## The problem
Once the line with "alpha-tantalum & - &" is found in the entries below, print it and each following line exactly, stopping after the line with "Ba2FeLi & R3m"; print nothing else.

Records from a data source
== == ==
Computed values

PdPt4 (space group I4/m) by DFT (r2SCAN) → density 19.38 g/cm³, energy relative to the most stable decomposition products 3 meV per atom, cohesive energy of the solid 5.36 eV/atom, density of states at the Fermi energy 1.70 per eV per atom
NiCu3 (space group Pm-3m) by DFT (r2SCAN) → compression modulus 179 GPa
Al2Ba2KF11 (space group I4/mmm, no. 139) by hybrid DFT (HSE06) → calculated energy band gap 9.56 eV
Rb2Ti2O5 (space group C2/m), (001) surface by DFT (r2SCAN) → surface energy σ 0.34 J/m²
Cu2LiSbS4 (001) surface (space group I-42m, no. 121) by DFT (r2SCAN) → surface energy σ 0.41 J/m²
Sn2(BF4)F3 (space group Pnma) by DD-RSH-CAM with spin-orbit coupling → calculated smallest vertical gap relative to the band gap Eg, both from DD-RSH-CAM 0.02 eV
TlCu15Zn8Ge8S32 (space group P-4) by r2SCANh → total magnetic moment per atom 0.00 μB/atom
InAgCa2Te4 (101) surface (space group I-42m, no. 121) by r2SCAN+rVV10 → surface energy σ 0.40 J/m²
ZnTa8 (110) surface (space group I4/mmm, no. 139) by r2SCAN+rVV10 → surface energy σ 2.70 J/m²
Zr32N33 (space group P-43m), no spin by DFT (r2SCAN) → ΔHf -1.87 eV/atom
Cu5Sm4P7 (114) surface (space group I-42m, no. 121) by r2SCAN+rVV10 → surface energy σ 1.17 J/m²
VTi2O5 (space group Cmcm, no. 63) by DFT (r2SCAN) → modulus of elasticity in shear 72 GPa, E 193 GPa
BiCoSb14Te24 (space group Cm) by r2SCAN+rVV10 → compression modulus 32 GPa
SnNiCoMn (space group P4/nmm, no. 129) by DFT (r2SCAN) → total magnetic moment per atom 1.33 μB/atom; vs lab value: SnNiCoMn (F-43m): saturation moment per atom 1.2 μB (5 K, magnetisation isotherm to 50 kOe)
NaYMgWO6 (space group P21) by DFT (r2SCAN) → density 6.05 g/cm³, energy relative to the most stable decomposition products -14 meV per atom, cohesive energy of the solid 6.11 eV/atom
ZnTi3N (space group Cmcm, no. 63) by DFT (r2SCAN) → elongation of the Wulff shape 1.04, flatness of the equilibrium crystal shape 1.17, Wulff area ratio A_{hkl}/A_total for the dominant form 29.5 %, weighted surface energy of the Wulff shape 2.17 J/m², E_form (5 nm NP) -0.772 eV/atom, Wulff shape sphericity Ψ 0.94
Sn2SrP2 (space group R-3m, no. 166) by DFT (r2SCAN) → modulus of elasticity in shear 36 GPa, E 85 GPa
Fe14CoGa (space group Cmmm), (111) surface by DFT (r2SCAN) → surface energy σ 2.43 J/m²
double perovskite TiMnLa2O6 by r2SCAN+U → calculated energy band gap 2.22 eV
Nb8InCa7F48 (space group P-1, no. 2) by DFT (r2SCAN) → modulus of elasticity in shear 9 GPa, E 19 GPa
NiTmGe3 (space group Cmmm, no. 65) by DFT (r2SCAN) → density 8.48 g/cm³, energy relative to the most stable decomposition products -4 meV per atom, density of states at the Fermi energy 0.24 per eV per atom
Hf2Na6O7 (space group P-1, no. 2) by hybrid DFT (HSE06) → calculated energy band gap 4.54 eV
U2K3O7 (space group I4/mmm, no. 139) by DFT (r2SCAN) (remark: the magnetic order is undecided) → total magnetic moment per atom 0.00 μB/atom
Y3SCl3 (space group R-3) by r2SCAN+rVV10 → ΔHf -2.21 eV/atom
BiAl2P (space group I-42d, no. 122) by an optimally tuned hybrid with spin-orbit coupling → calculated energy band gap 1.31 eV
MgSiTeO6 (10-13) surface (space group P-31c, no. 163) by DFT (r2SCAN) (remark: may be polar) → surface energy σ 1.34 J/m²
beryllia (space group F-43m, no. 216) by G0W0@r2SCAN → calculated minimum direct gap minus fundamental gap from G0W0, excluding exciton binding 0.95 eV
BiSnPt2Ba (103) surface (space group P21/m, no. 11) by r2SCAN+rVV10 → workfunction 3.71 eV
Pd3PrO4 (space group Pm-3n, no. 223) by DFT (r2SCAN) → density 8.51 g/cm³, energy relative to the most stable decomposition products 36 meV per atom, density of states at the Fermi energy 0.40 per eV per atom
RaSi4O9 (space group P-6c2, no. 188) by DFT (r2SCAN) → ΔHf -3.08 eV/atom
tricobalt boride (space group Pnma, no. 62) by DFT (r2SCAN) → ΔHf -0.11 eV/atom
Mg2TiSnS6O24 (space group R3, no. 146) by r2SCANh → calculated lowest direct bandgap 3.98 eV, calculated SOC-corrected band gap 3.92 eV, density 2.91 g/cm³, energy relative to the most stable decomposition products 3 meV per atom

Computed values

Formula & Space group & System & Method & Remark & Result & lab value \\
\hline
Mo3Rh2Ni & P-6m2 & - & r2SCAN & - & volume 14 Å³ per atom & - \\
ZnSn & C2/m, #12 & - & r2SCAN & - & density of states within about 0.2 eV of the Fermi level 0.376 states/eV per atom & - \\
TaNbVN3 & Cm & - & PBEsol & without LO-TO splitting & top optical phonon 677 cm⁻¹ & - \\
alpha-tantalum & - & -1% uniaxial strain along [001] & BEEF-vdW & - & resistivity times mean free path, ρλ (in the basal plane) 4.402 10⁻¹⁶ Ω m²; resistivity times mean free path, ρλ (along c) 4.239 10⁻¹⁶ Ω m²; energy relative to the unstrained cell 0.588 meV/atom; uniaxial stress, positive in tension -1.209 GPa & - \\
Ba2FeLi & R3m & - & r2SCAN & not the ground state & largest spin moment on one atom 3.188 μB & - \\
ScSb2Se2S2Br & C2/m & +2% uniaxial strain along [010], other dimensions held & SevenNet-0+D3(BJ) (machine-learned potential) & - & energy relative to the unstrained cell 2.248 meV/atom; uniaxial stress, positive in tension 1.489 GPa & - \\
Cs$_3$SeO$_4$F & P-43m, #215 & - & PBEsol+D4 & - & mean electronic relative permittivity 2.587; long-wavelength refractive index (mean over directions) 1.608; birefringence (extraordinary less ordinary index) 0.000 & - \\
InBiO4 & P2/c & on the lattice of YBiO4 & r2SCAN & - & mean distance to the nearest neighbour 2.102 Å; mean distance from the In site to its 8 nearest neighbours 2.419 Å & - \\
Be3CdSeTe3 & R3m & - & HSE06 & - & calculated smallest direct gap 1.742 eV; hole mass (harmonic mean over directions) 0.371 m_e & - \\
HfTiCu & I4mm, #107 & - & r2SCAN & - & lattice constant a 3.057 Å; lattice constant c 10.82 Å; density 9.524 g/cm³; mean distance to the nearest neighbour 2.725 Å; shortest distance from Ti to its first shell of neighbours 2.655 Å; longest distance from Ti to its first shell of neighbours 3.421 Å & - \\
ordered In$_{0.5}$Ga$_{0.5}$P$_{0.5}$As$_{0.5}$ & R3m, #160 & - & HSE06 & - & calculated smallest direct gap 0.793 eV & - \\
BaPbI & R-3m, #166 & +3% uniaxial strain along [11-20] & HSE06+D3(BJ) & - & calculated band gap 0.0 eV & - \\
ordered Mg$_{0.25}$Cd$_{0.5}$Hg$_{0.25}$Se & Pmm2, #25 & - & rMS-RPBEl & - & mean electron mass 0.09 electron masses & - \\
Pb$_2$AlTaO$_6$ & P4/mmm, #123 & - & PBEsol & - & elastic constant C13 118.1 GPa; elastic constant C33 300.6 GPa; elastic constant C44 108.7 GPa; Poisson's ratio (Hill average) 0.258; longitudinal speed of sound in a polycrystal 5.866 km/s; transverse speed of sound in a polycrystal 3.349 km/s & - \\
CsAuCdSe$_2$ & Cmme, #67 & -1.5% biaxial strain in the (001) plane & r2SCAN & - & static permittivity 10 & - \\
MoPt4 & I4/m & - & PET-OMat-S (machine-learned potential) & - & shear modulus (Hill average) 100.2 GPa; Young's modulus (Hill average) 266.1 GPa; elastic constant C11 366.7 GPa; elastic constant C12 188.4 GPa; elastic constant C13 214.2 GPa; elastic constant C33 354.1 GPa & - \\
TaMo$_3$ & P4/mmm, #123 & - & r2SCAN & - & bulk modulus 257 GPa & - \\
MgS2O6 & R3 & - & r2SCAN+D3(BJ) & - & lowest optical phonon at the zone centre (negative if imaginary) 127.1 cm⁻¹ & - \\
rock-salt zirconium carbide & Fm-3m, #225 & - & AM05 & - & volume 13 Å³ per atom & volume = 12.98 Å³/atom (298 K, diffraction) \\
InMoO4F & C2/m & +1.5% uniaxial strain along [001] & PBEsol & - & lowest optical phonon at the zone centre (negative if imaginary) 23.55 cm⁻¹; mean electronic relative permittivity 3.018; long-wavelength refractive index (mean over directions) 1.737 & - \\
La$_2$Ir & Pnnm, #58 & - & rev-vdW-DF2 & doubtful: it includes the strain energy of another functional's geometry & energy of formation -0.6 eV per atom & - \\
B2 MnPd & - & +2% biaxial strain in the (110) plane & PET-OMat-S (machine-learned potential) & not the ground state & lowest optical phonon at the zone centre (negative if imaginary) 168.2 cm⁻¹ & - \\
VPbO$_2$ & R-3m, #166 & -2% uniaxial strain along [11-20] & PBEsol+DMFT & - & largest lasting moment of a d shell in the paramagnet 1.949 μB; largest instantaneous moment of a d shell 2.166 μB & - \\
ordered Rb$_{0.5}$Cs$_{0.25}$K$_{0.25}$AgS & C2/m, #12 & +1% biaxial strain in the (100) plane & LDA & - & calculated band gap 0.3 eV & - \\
== == ==
## Solved exercise
alpha-tantalum & - & -1% uniaxial strain along [001] & BEEF-vdW & - & resistivity times mean free path, ρλ (in the basal plane) 4.402 10⁻¹⁶ Ω m²; resistivity times mean free path, ρλ (along c) 4.239 10⁻¹⁶ Ω m²; energy relative to the unstrained cell 0.588 meV/atom; uniaxial stress, positive in tension -1.209 GPa & - \\
Ba2FeLi & R3m & - & r2SCAN & not the ground state & largest spin moment on one atom 3.188 μB & - \\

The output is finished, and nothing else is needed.